Joseph Baldwin was a pioneering American educator, and called by some the "father of the normal school system".
Background
Joseph Baldwin was born on October 31, 1827 in Newcastle, Pennsylvania of Quaker and Scotch-Irish descent, the son of Joseph and Isabel (Cairns) Baldwin. In early childhood he formed the habit of reading books of solid worth. Even when he was plowing upon his father's farm, a useful book was his companion, and from it he would occasionally read a paragraph or two, upon which he would meditate after he resumed his toil.
Education
After attending a district school, he was fitted for college at Bartlett Academy in his home town. Desirous of preparing himself for the ministry in the Christian Church, he spent four years in Bethany College, receiving the B. A. degree in 1852.
Career
With the advice and consent of his wife, who believed he was a born teacher, he decided to adopt teaching as his life-work. In the fall of 1852 he removed to Platte City, Missouri and conducted an academy for a year, directing in Savannah, Missouri, a boarding school for girls the ensuing three years. In 1856 he assisted in founding the Missouri State Teachers' Association, of which he was chosen vice-president. Returning to Pennsylvania for a year, he was a student in the Millersville Normal School and for a short time was principal of the Lawrence County Normal School. Then, for ten years, he was in Indiana, conducting private normal schools for nine years, and serving in the Union army one year. Being urged by friends in Missouri to return to that state, he founded in 1867 a private normal school in Kirksville. This institution became a state normal in 1870, Baldwin remaining as principal until his resignation eleven years later.

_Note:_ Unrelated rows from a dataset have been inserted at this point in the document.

Crystal	Method	Remark	Hole barrier from the first layer into the second [eV]
β-AlGaO3/β-In0.25Ga1.75O3 heterojunction (substrate: β-Al0.25Ga1.75O3(001))	an ML model of a dielectric-dependent hybrid with spin–orbit coupling	this method failed a lab check	-0.13
β-AlIn0.25Ga0.75O3/β-Al1.5In0.25Ga0.25O3 heterojunction (substrate: β-Ga2O3(001))	an ML model of a dielectric-dependent hybrid with spin–orbit coupling	this method failed a lab check	0.16
SrTiO3/Ba0.5Pb0.5SnO3 heterojunction (substrate: KTaO3(001))	an ML model of a dielectric-dependent hybrid with spin–orbit coupling	this method failed a lab check	0.13
β-Al1.5In0.25Ga0.25O3/β-Al0.75In0.25GaO3 heterojunction (substrate: β-Al1.25In0.5Ga0.25O3(−201))	an ML model of a dielectric-dependent hybrid with spin–orbit coupling	this method failed a lab check	-0.24
β-Al0.75Ga1.25O3/β-In0.25Ga1.75O3 on β-AlGaO3(001)	an ML model of a dielectric-dependent hybrid with spin–orbit coupling	this method failed a lab check	-0.13
LaScO3/LaAl0.25Sc0.75O3 on SrSnO3(001)	an ML model of a dielectric-dependent hybrid with spin–orbit coupling	this method failed a lab check	-0.04
SrSnO3/KTa0.5Nb0.5O3 on AgTa0.75Nb0.25O3(001)	an ML model of a dielectric-dependent hybrid with spin–orbit coupling	this method failed a lab check	-0.52
Na0.5Ag0.5TaO3/SrSnO3 on KTaO3(001)	an ML model of a dielectric-dependent hybrid with spin–orbit coupling	this method failed a lab check	1.04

# Output of a DFT surrogate for possibly hypothetical materials

Formula  Space group  Functional  Static dielectric constant
MgBeAl<sub>3</sub>BO<sub>8</sub>  Pmn2<sub>1</sub>  ML-DFT (r2SCAN)  8.6
BaBe2Sb2  P-3m1  ML-HSE06+D3  15.6
NaBaH<sub>2</sub>F  Pnma  ML-DFT (r2SCAN)  9.7
CuSrFe4O8  P-31m  ML-PBEsol+U  17.5
BaCuPdF<sub>6</sub>  C2  ML-DFT (r2SCAN)  7.3
RbGaSnF6  P3  ML-DFT (r2SCAN)  15.2
SrGa<sub>2</sub>As<sub>2</sub>O<sub>7</sub>  R32  ML-DFT (r2SCAN)  8.3
Ho<sub>2</sub>CdS<sub>4</sub>  Pnma  ML-DFT (r2SCAN)  13.6
CaFe2O4-type BaDy<sub>2</sub>O<sub>4</sub>  -  ML-r2SCAN+U and HSE06  17.8
HoVO4  Pm  ML-DFT (r2SCAN)  12.8
RbSrPuCl<sub>6</sub>  P-31c  ML-r2SCAN+U+rVV10 and HSE06  5.87
Ni<sub>5</sub>Al<sub>6</sub>O<sub>8</sub>(AsO<sub>4</sub>)<sub>4</sub>  C2/m  ML-r2SCAN+U+rVV10 and HSE06  8.0
ZnBe<sub>2</sub>Se<sub>3</sub>  P3<sub>1</sub>  ML-r2SCAN and r2SCAN+rVV10  8.3
SrPu(BO<sub>3</sub>)<sub>2</sub>  Pmn2<sub>1</sub>  ML-hybrid DFT (HSE06)  11.1
niobium(V) oxide (Nb<sub>2</sub>O<sub>5</sub>)  Pbam  ML-DFT (r2SCAN)  34.5
BaMgCr(PO4)2  P-1  ML-r2SCAN+U and HSE06  9.5
double perovskite Sr<sub>2</sub>CdTeO<sub>6</sub>  -  ML-DFT (r2SCAN)  14.4
Sr<sub>3</sub>O<sub>3</sub>Se  R-3  ML-DFT (r2SCAN)  10.4
Nb<sub>3</sub>Sb<sub>2</sub>Te<sub>5</sub>  Cmce  ML-hybrid DFT (HSE06)  21.7
Sr<sub>2</sub>PdSn<sub>2</sub>O<sub>8</sub>  C2/m  ML-DFT (r2SCAN)  9.7
Ga<sub>2</sub>O<sub>3</sub>F  Imma  ML-r2SCAN+U and HSE06  10.9
Na<sub>3</sub>PaS<sub>4</sub>  Cmmm  ML-DFT (r2SCAN)  12.6
aluminum telluride (Al<sub>2</sub>Te<sub>3</sub>)  Imm2  ML-r2SCAN and r2SCAN+rVV10  9.5
Ag₂ZnTiTe₄  I4̄2m, #121  ML-r2SCAN and r2SCAN+rVV10  13.5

For a portion of the summer of 1881 he was employed by the General Agent of the Peabody Fund to deliver lectures to teachers' institutes in Texas. One result of this engagement was his election to the principalship of the Sam Houston Normal Institute, located in Huntsville, Texas. Here he served a decade. In 1891 the regents of the University of Texas selected him as the first professor of pedagogy. He was the author of four professional books, three of which were published in the International Education Series, edited by William T. Harris. The titles, together with the respective dates of publication, are as follows: The Art of School Management (1881), Elementary Psychology and Education (1887), Psychology Applied to the Art of Teaching (1892), and School Management and School Methods (1897).
Achievements
In Missouri he is regarded as the founder of her normal school system, and Texas is greatly indebted to him for the growth of her first normal, as well as for the conversion of her people to the doctrine that the professional education of teachers is indispensable.
Connections
He was married to Ella Sophronia Fluhart of Ohio. Baldwin had nine children: Icilius Victor Baldwin (1853), Anabel B. Baldwin Sublette (1856), Olivia Artemesia Baldwin (1858), Coramantha M. Baldwin Haston (1860), Joseph Rolla Baldwin (1863), Rachel Irene Baldwin (1865) Harold Baldwin (1868), Norma Mable Baldwin (1870), and Zoe Lenore Baldwin Sublette (1874).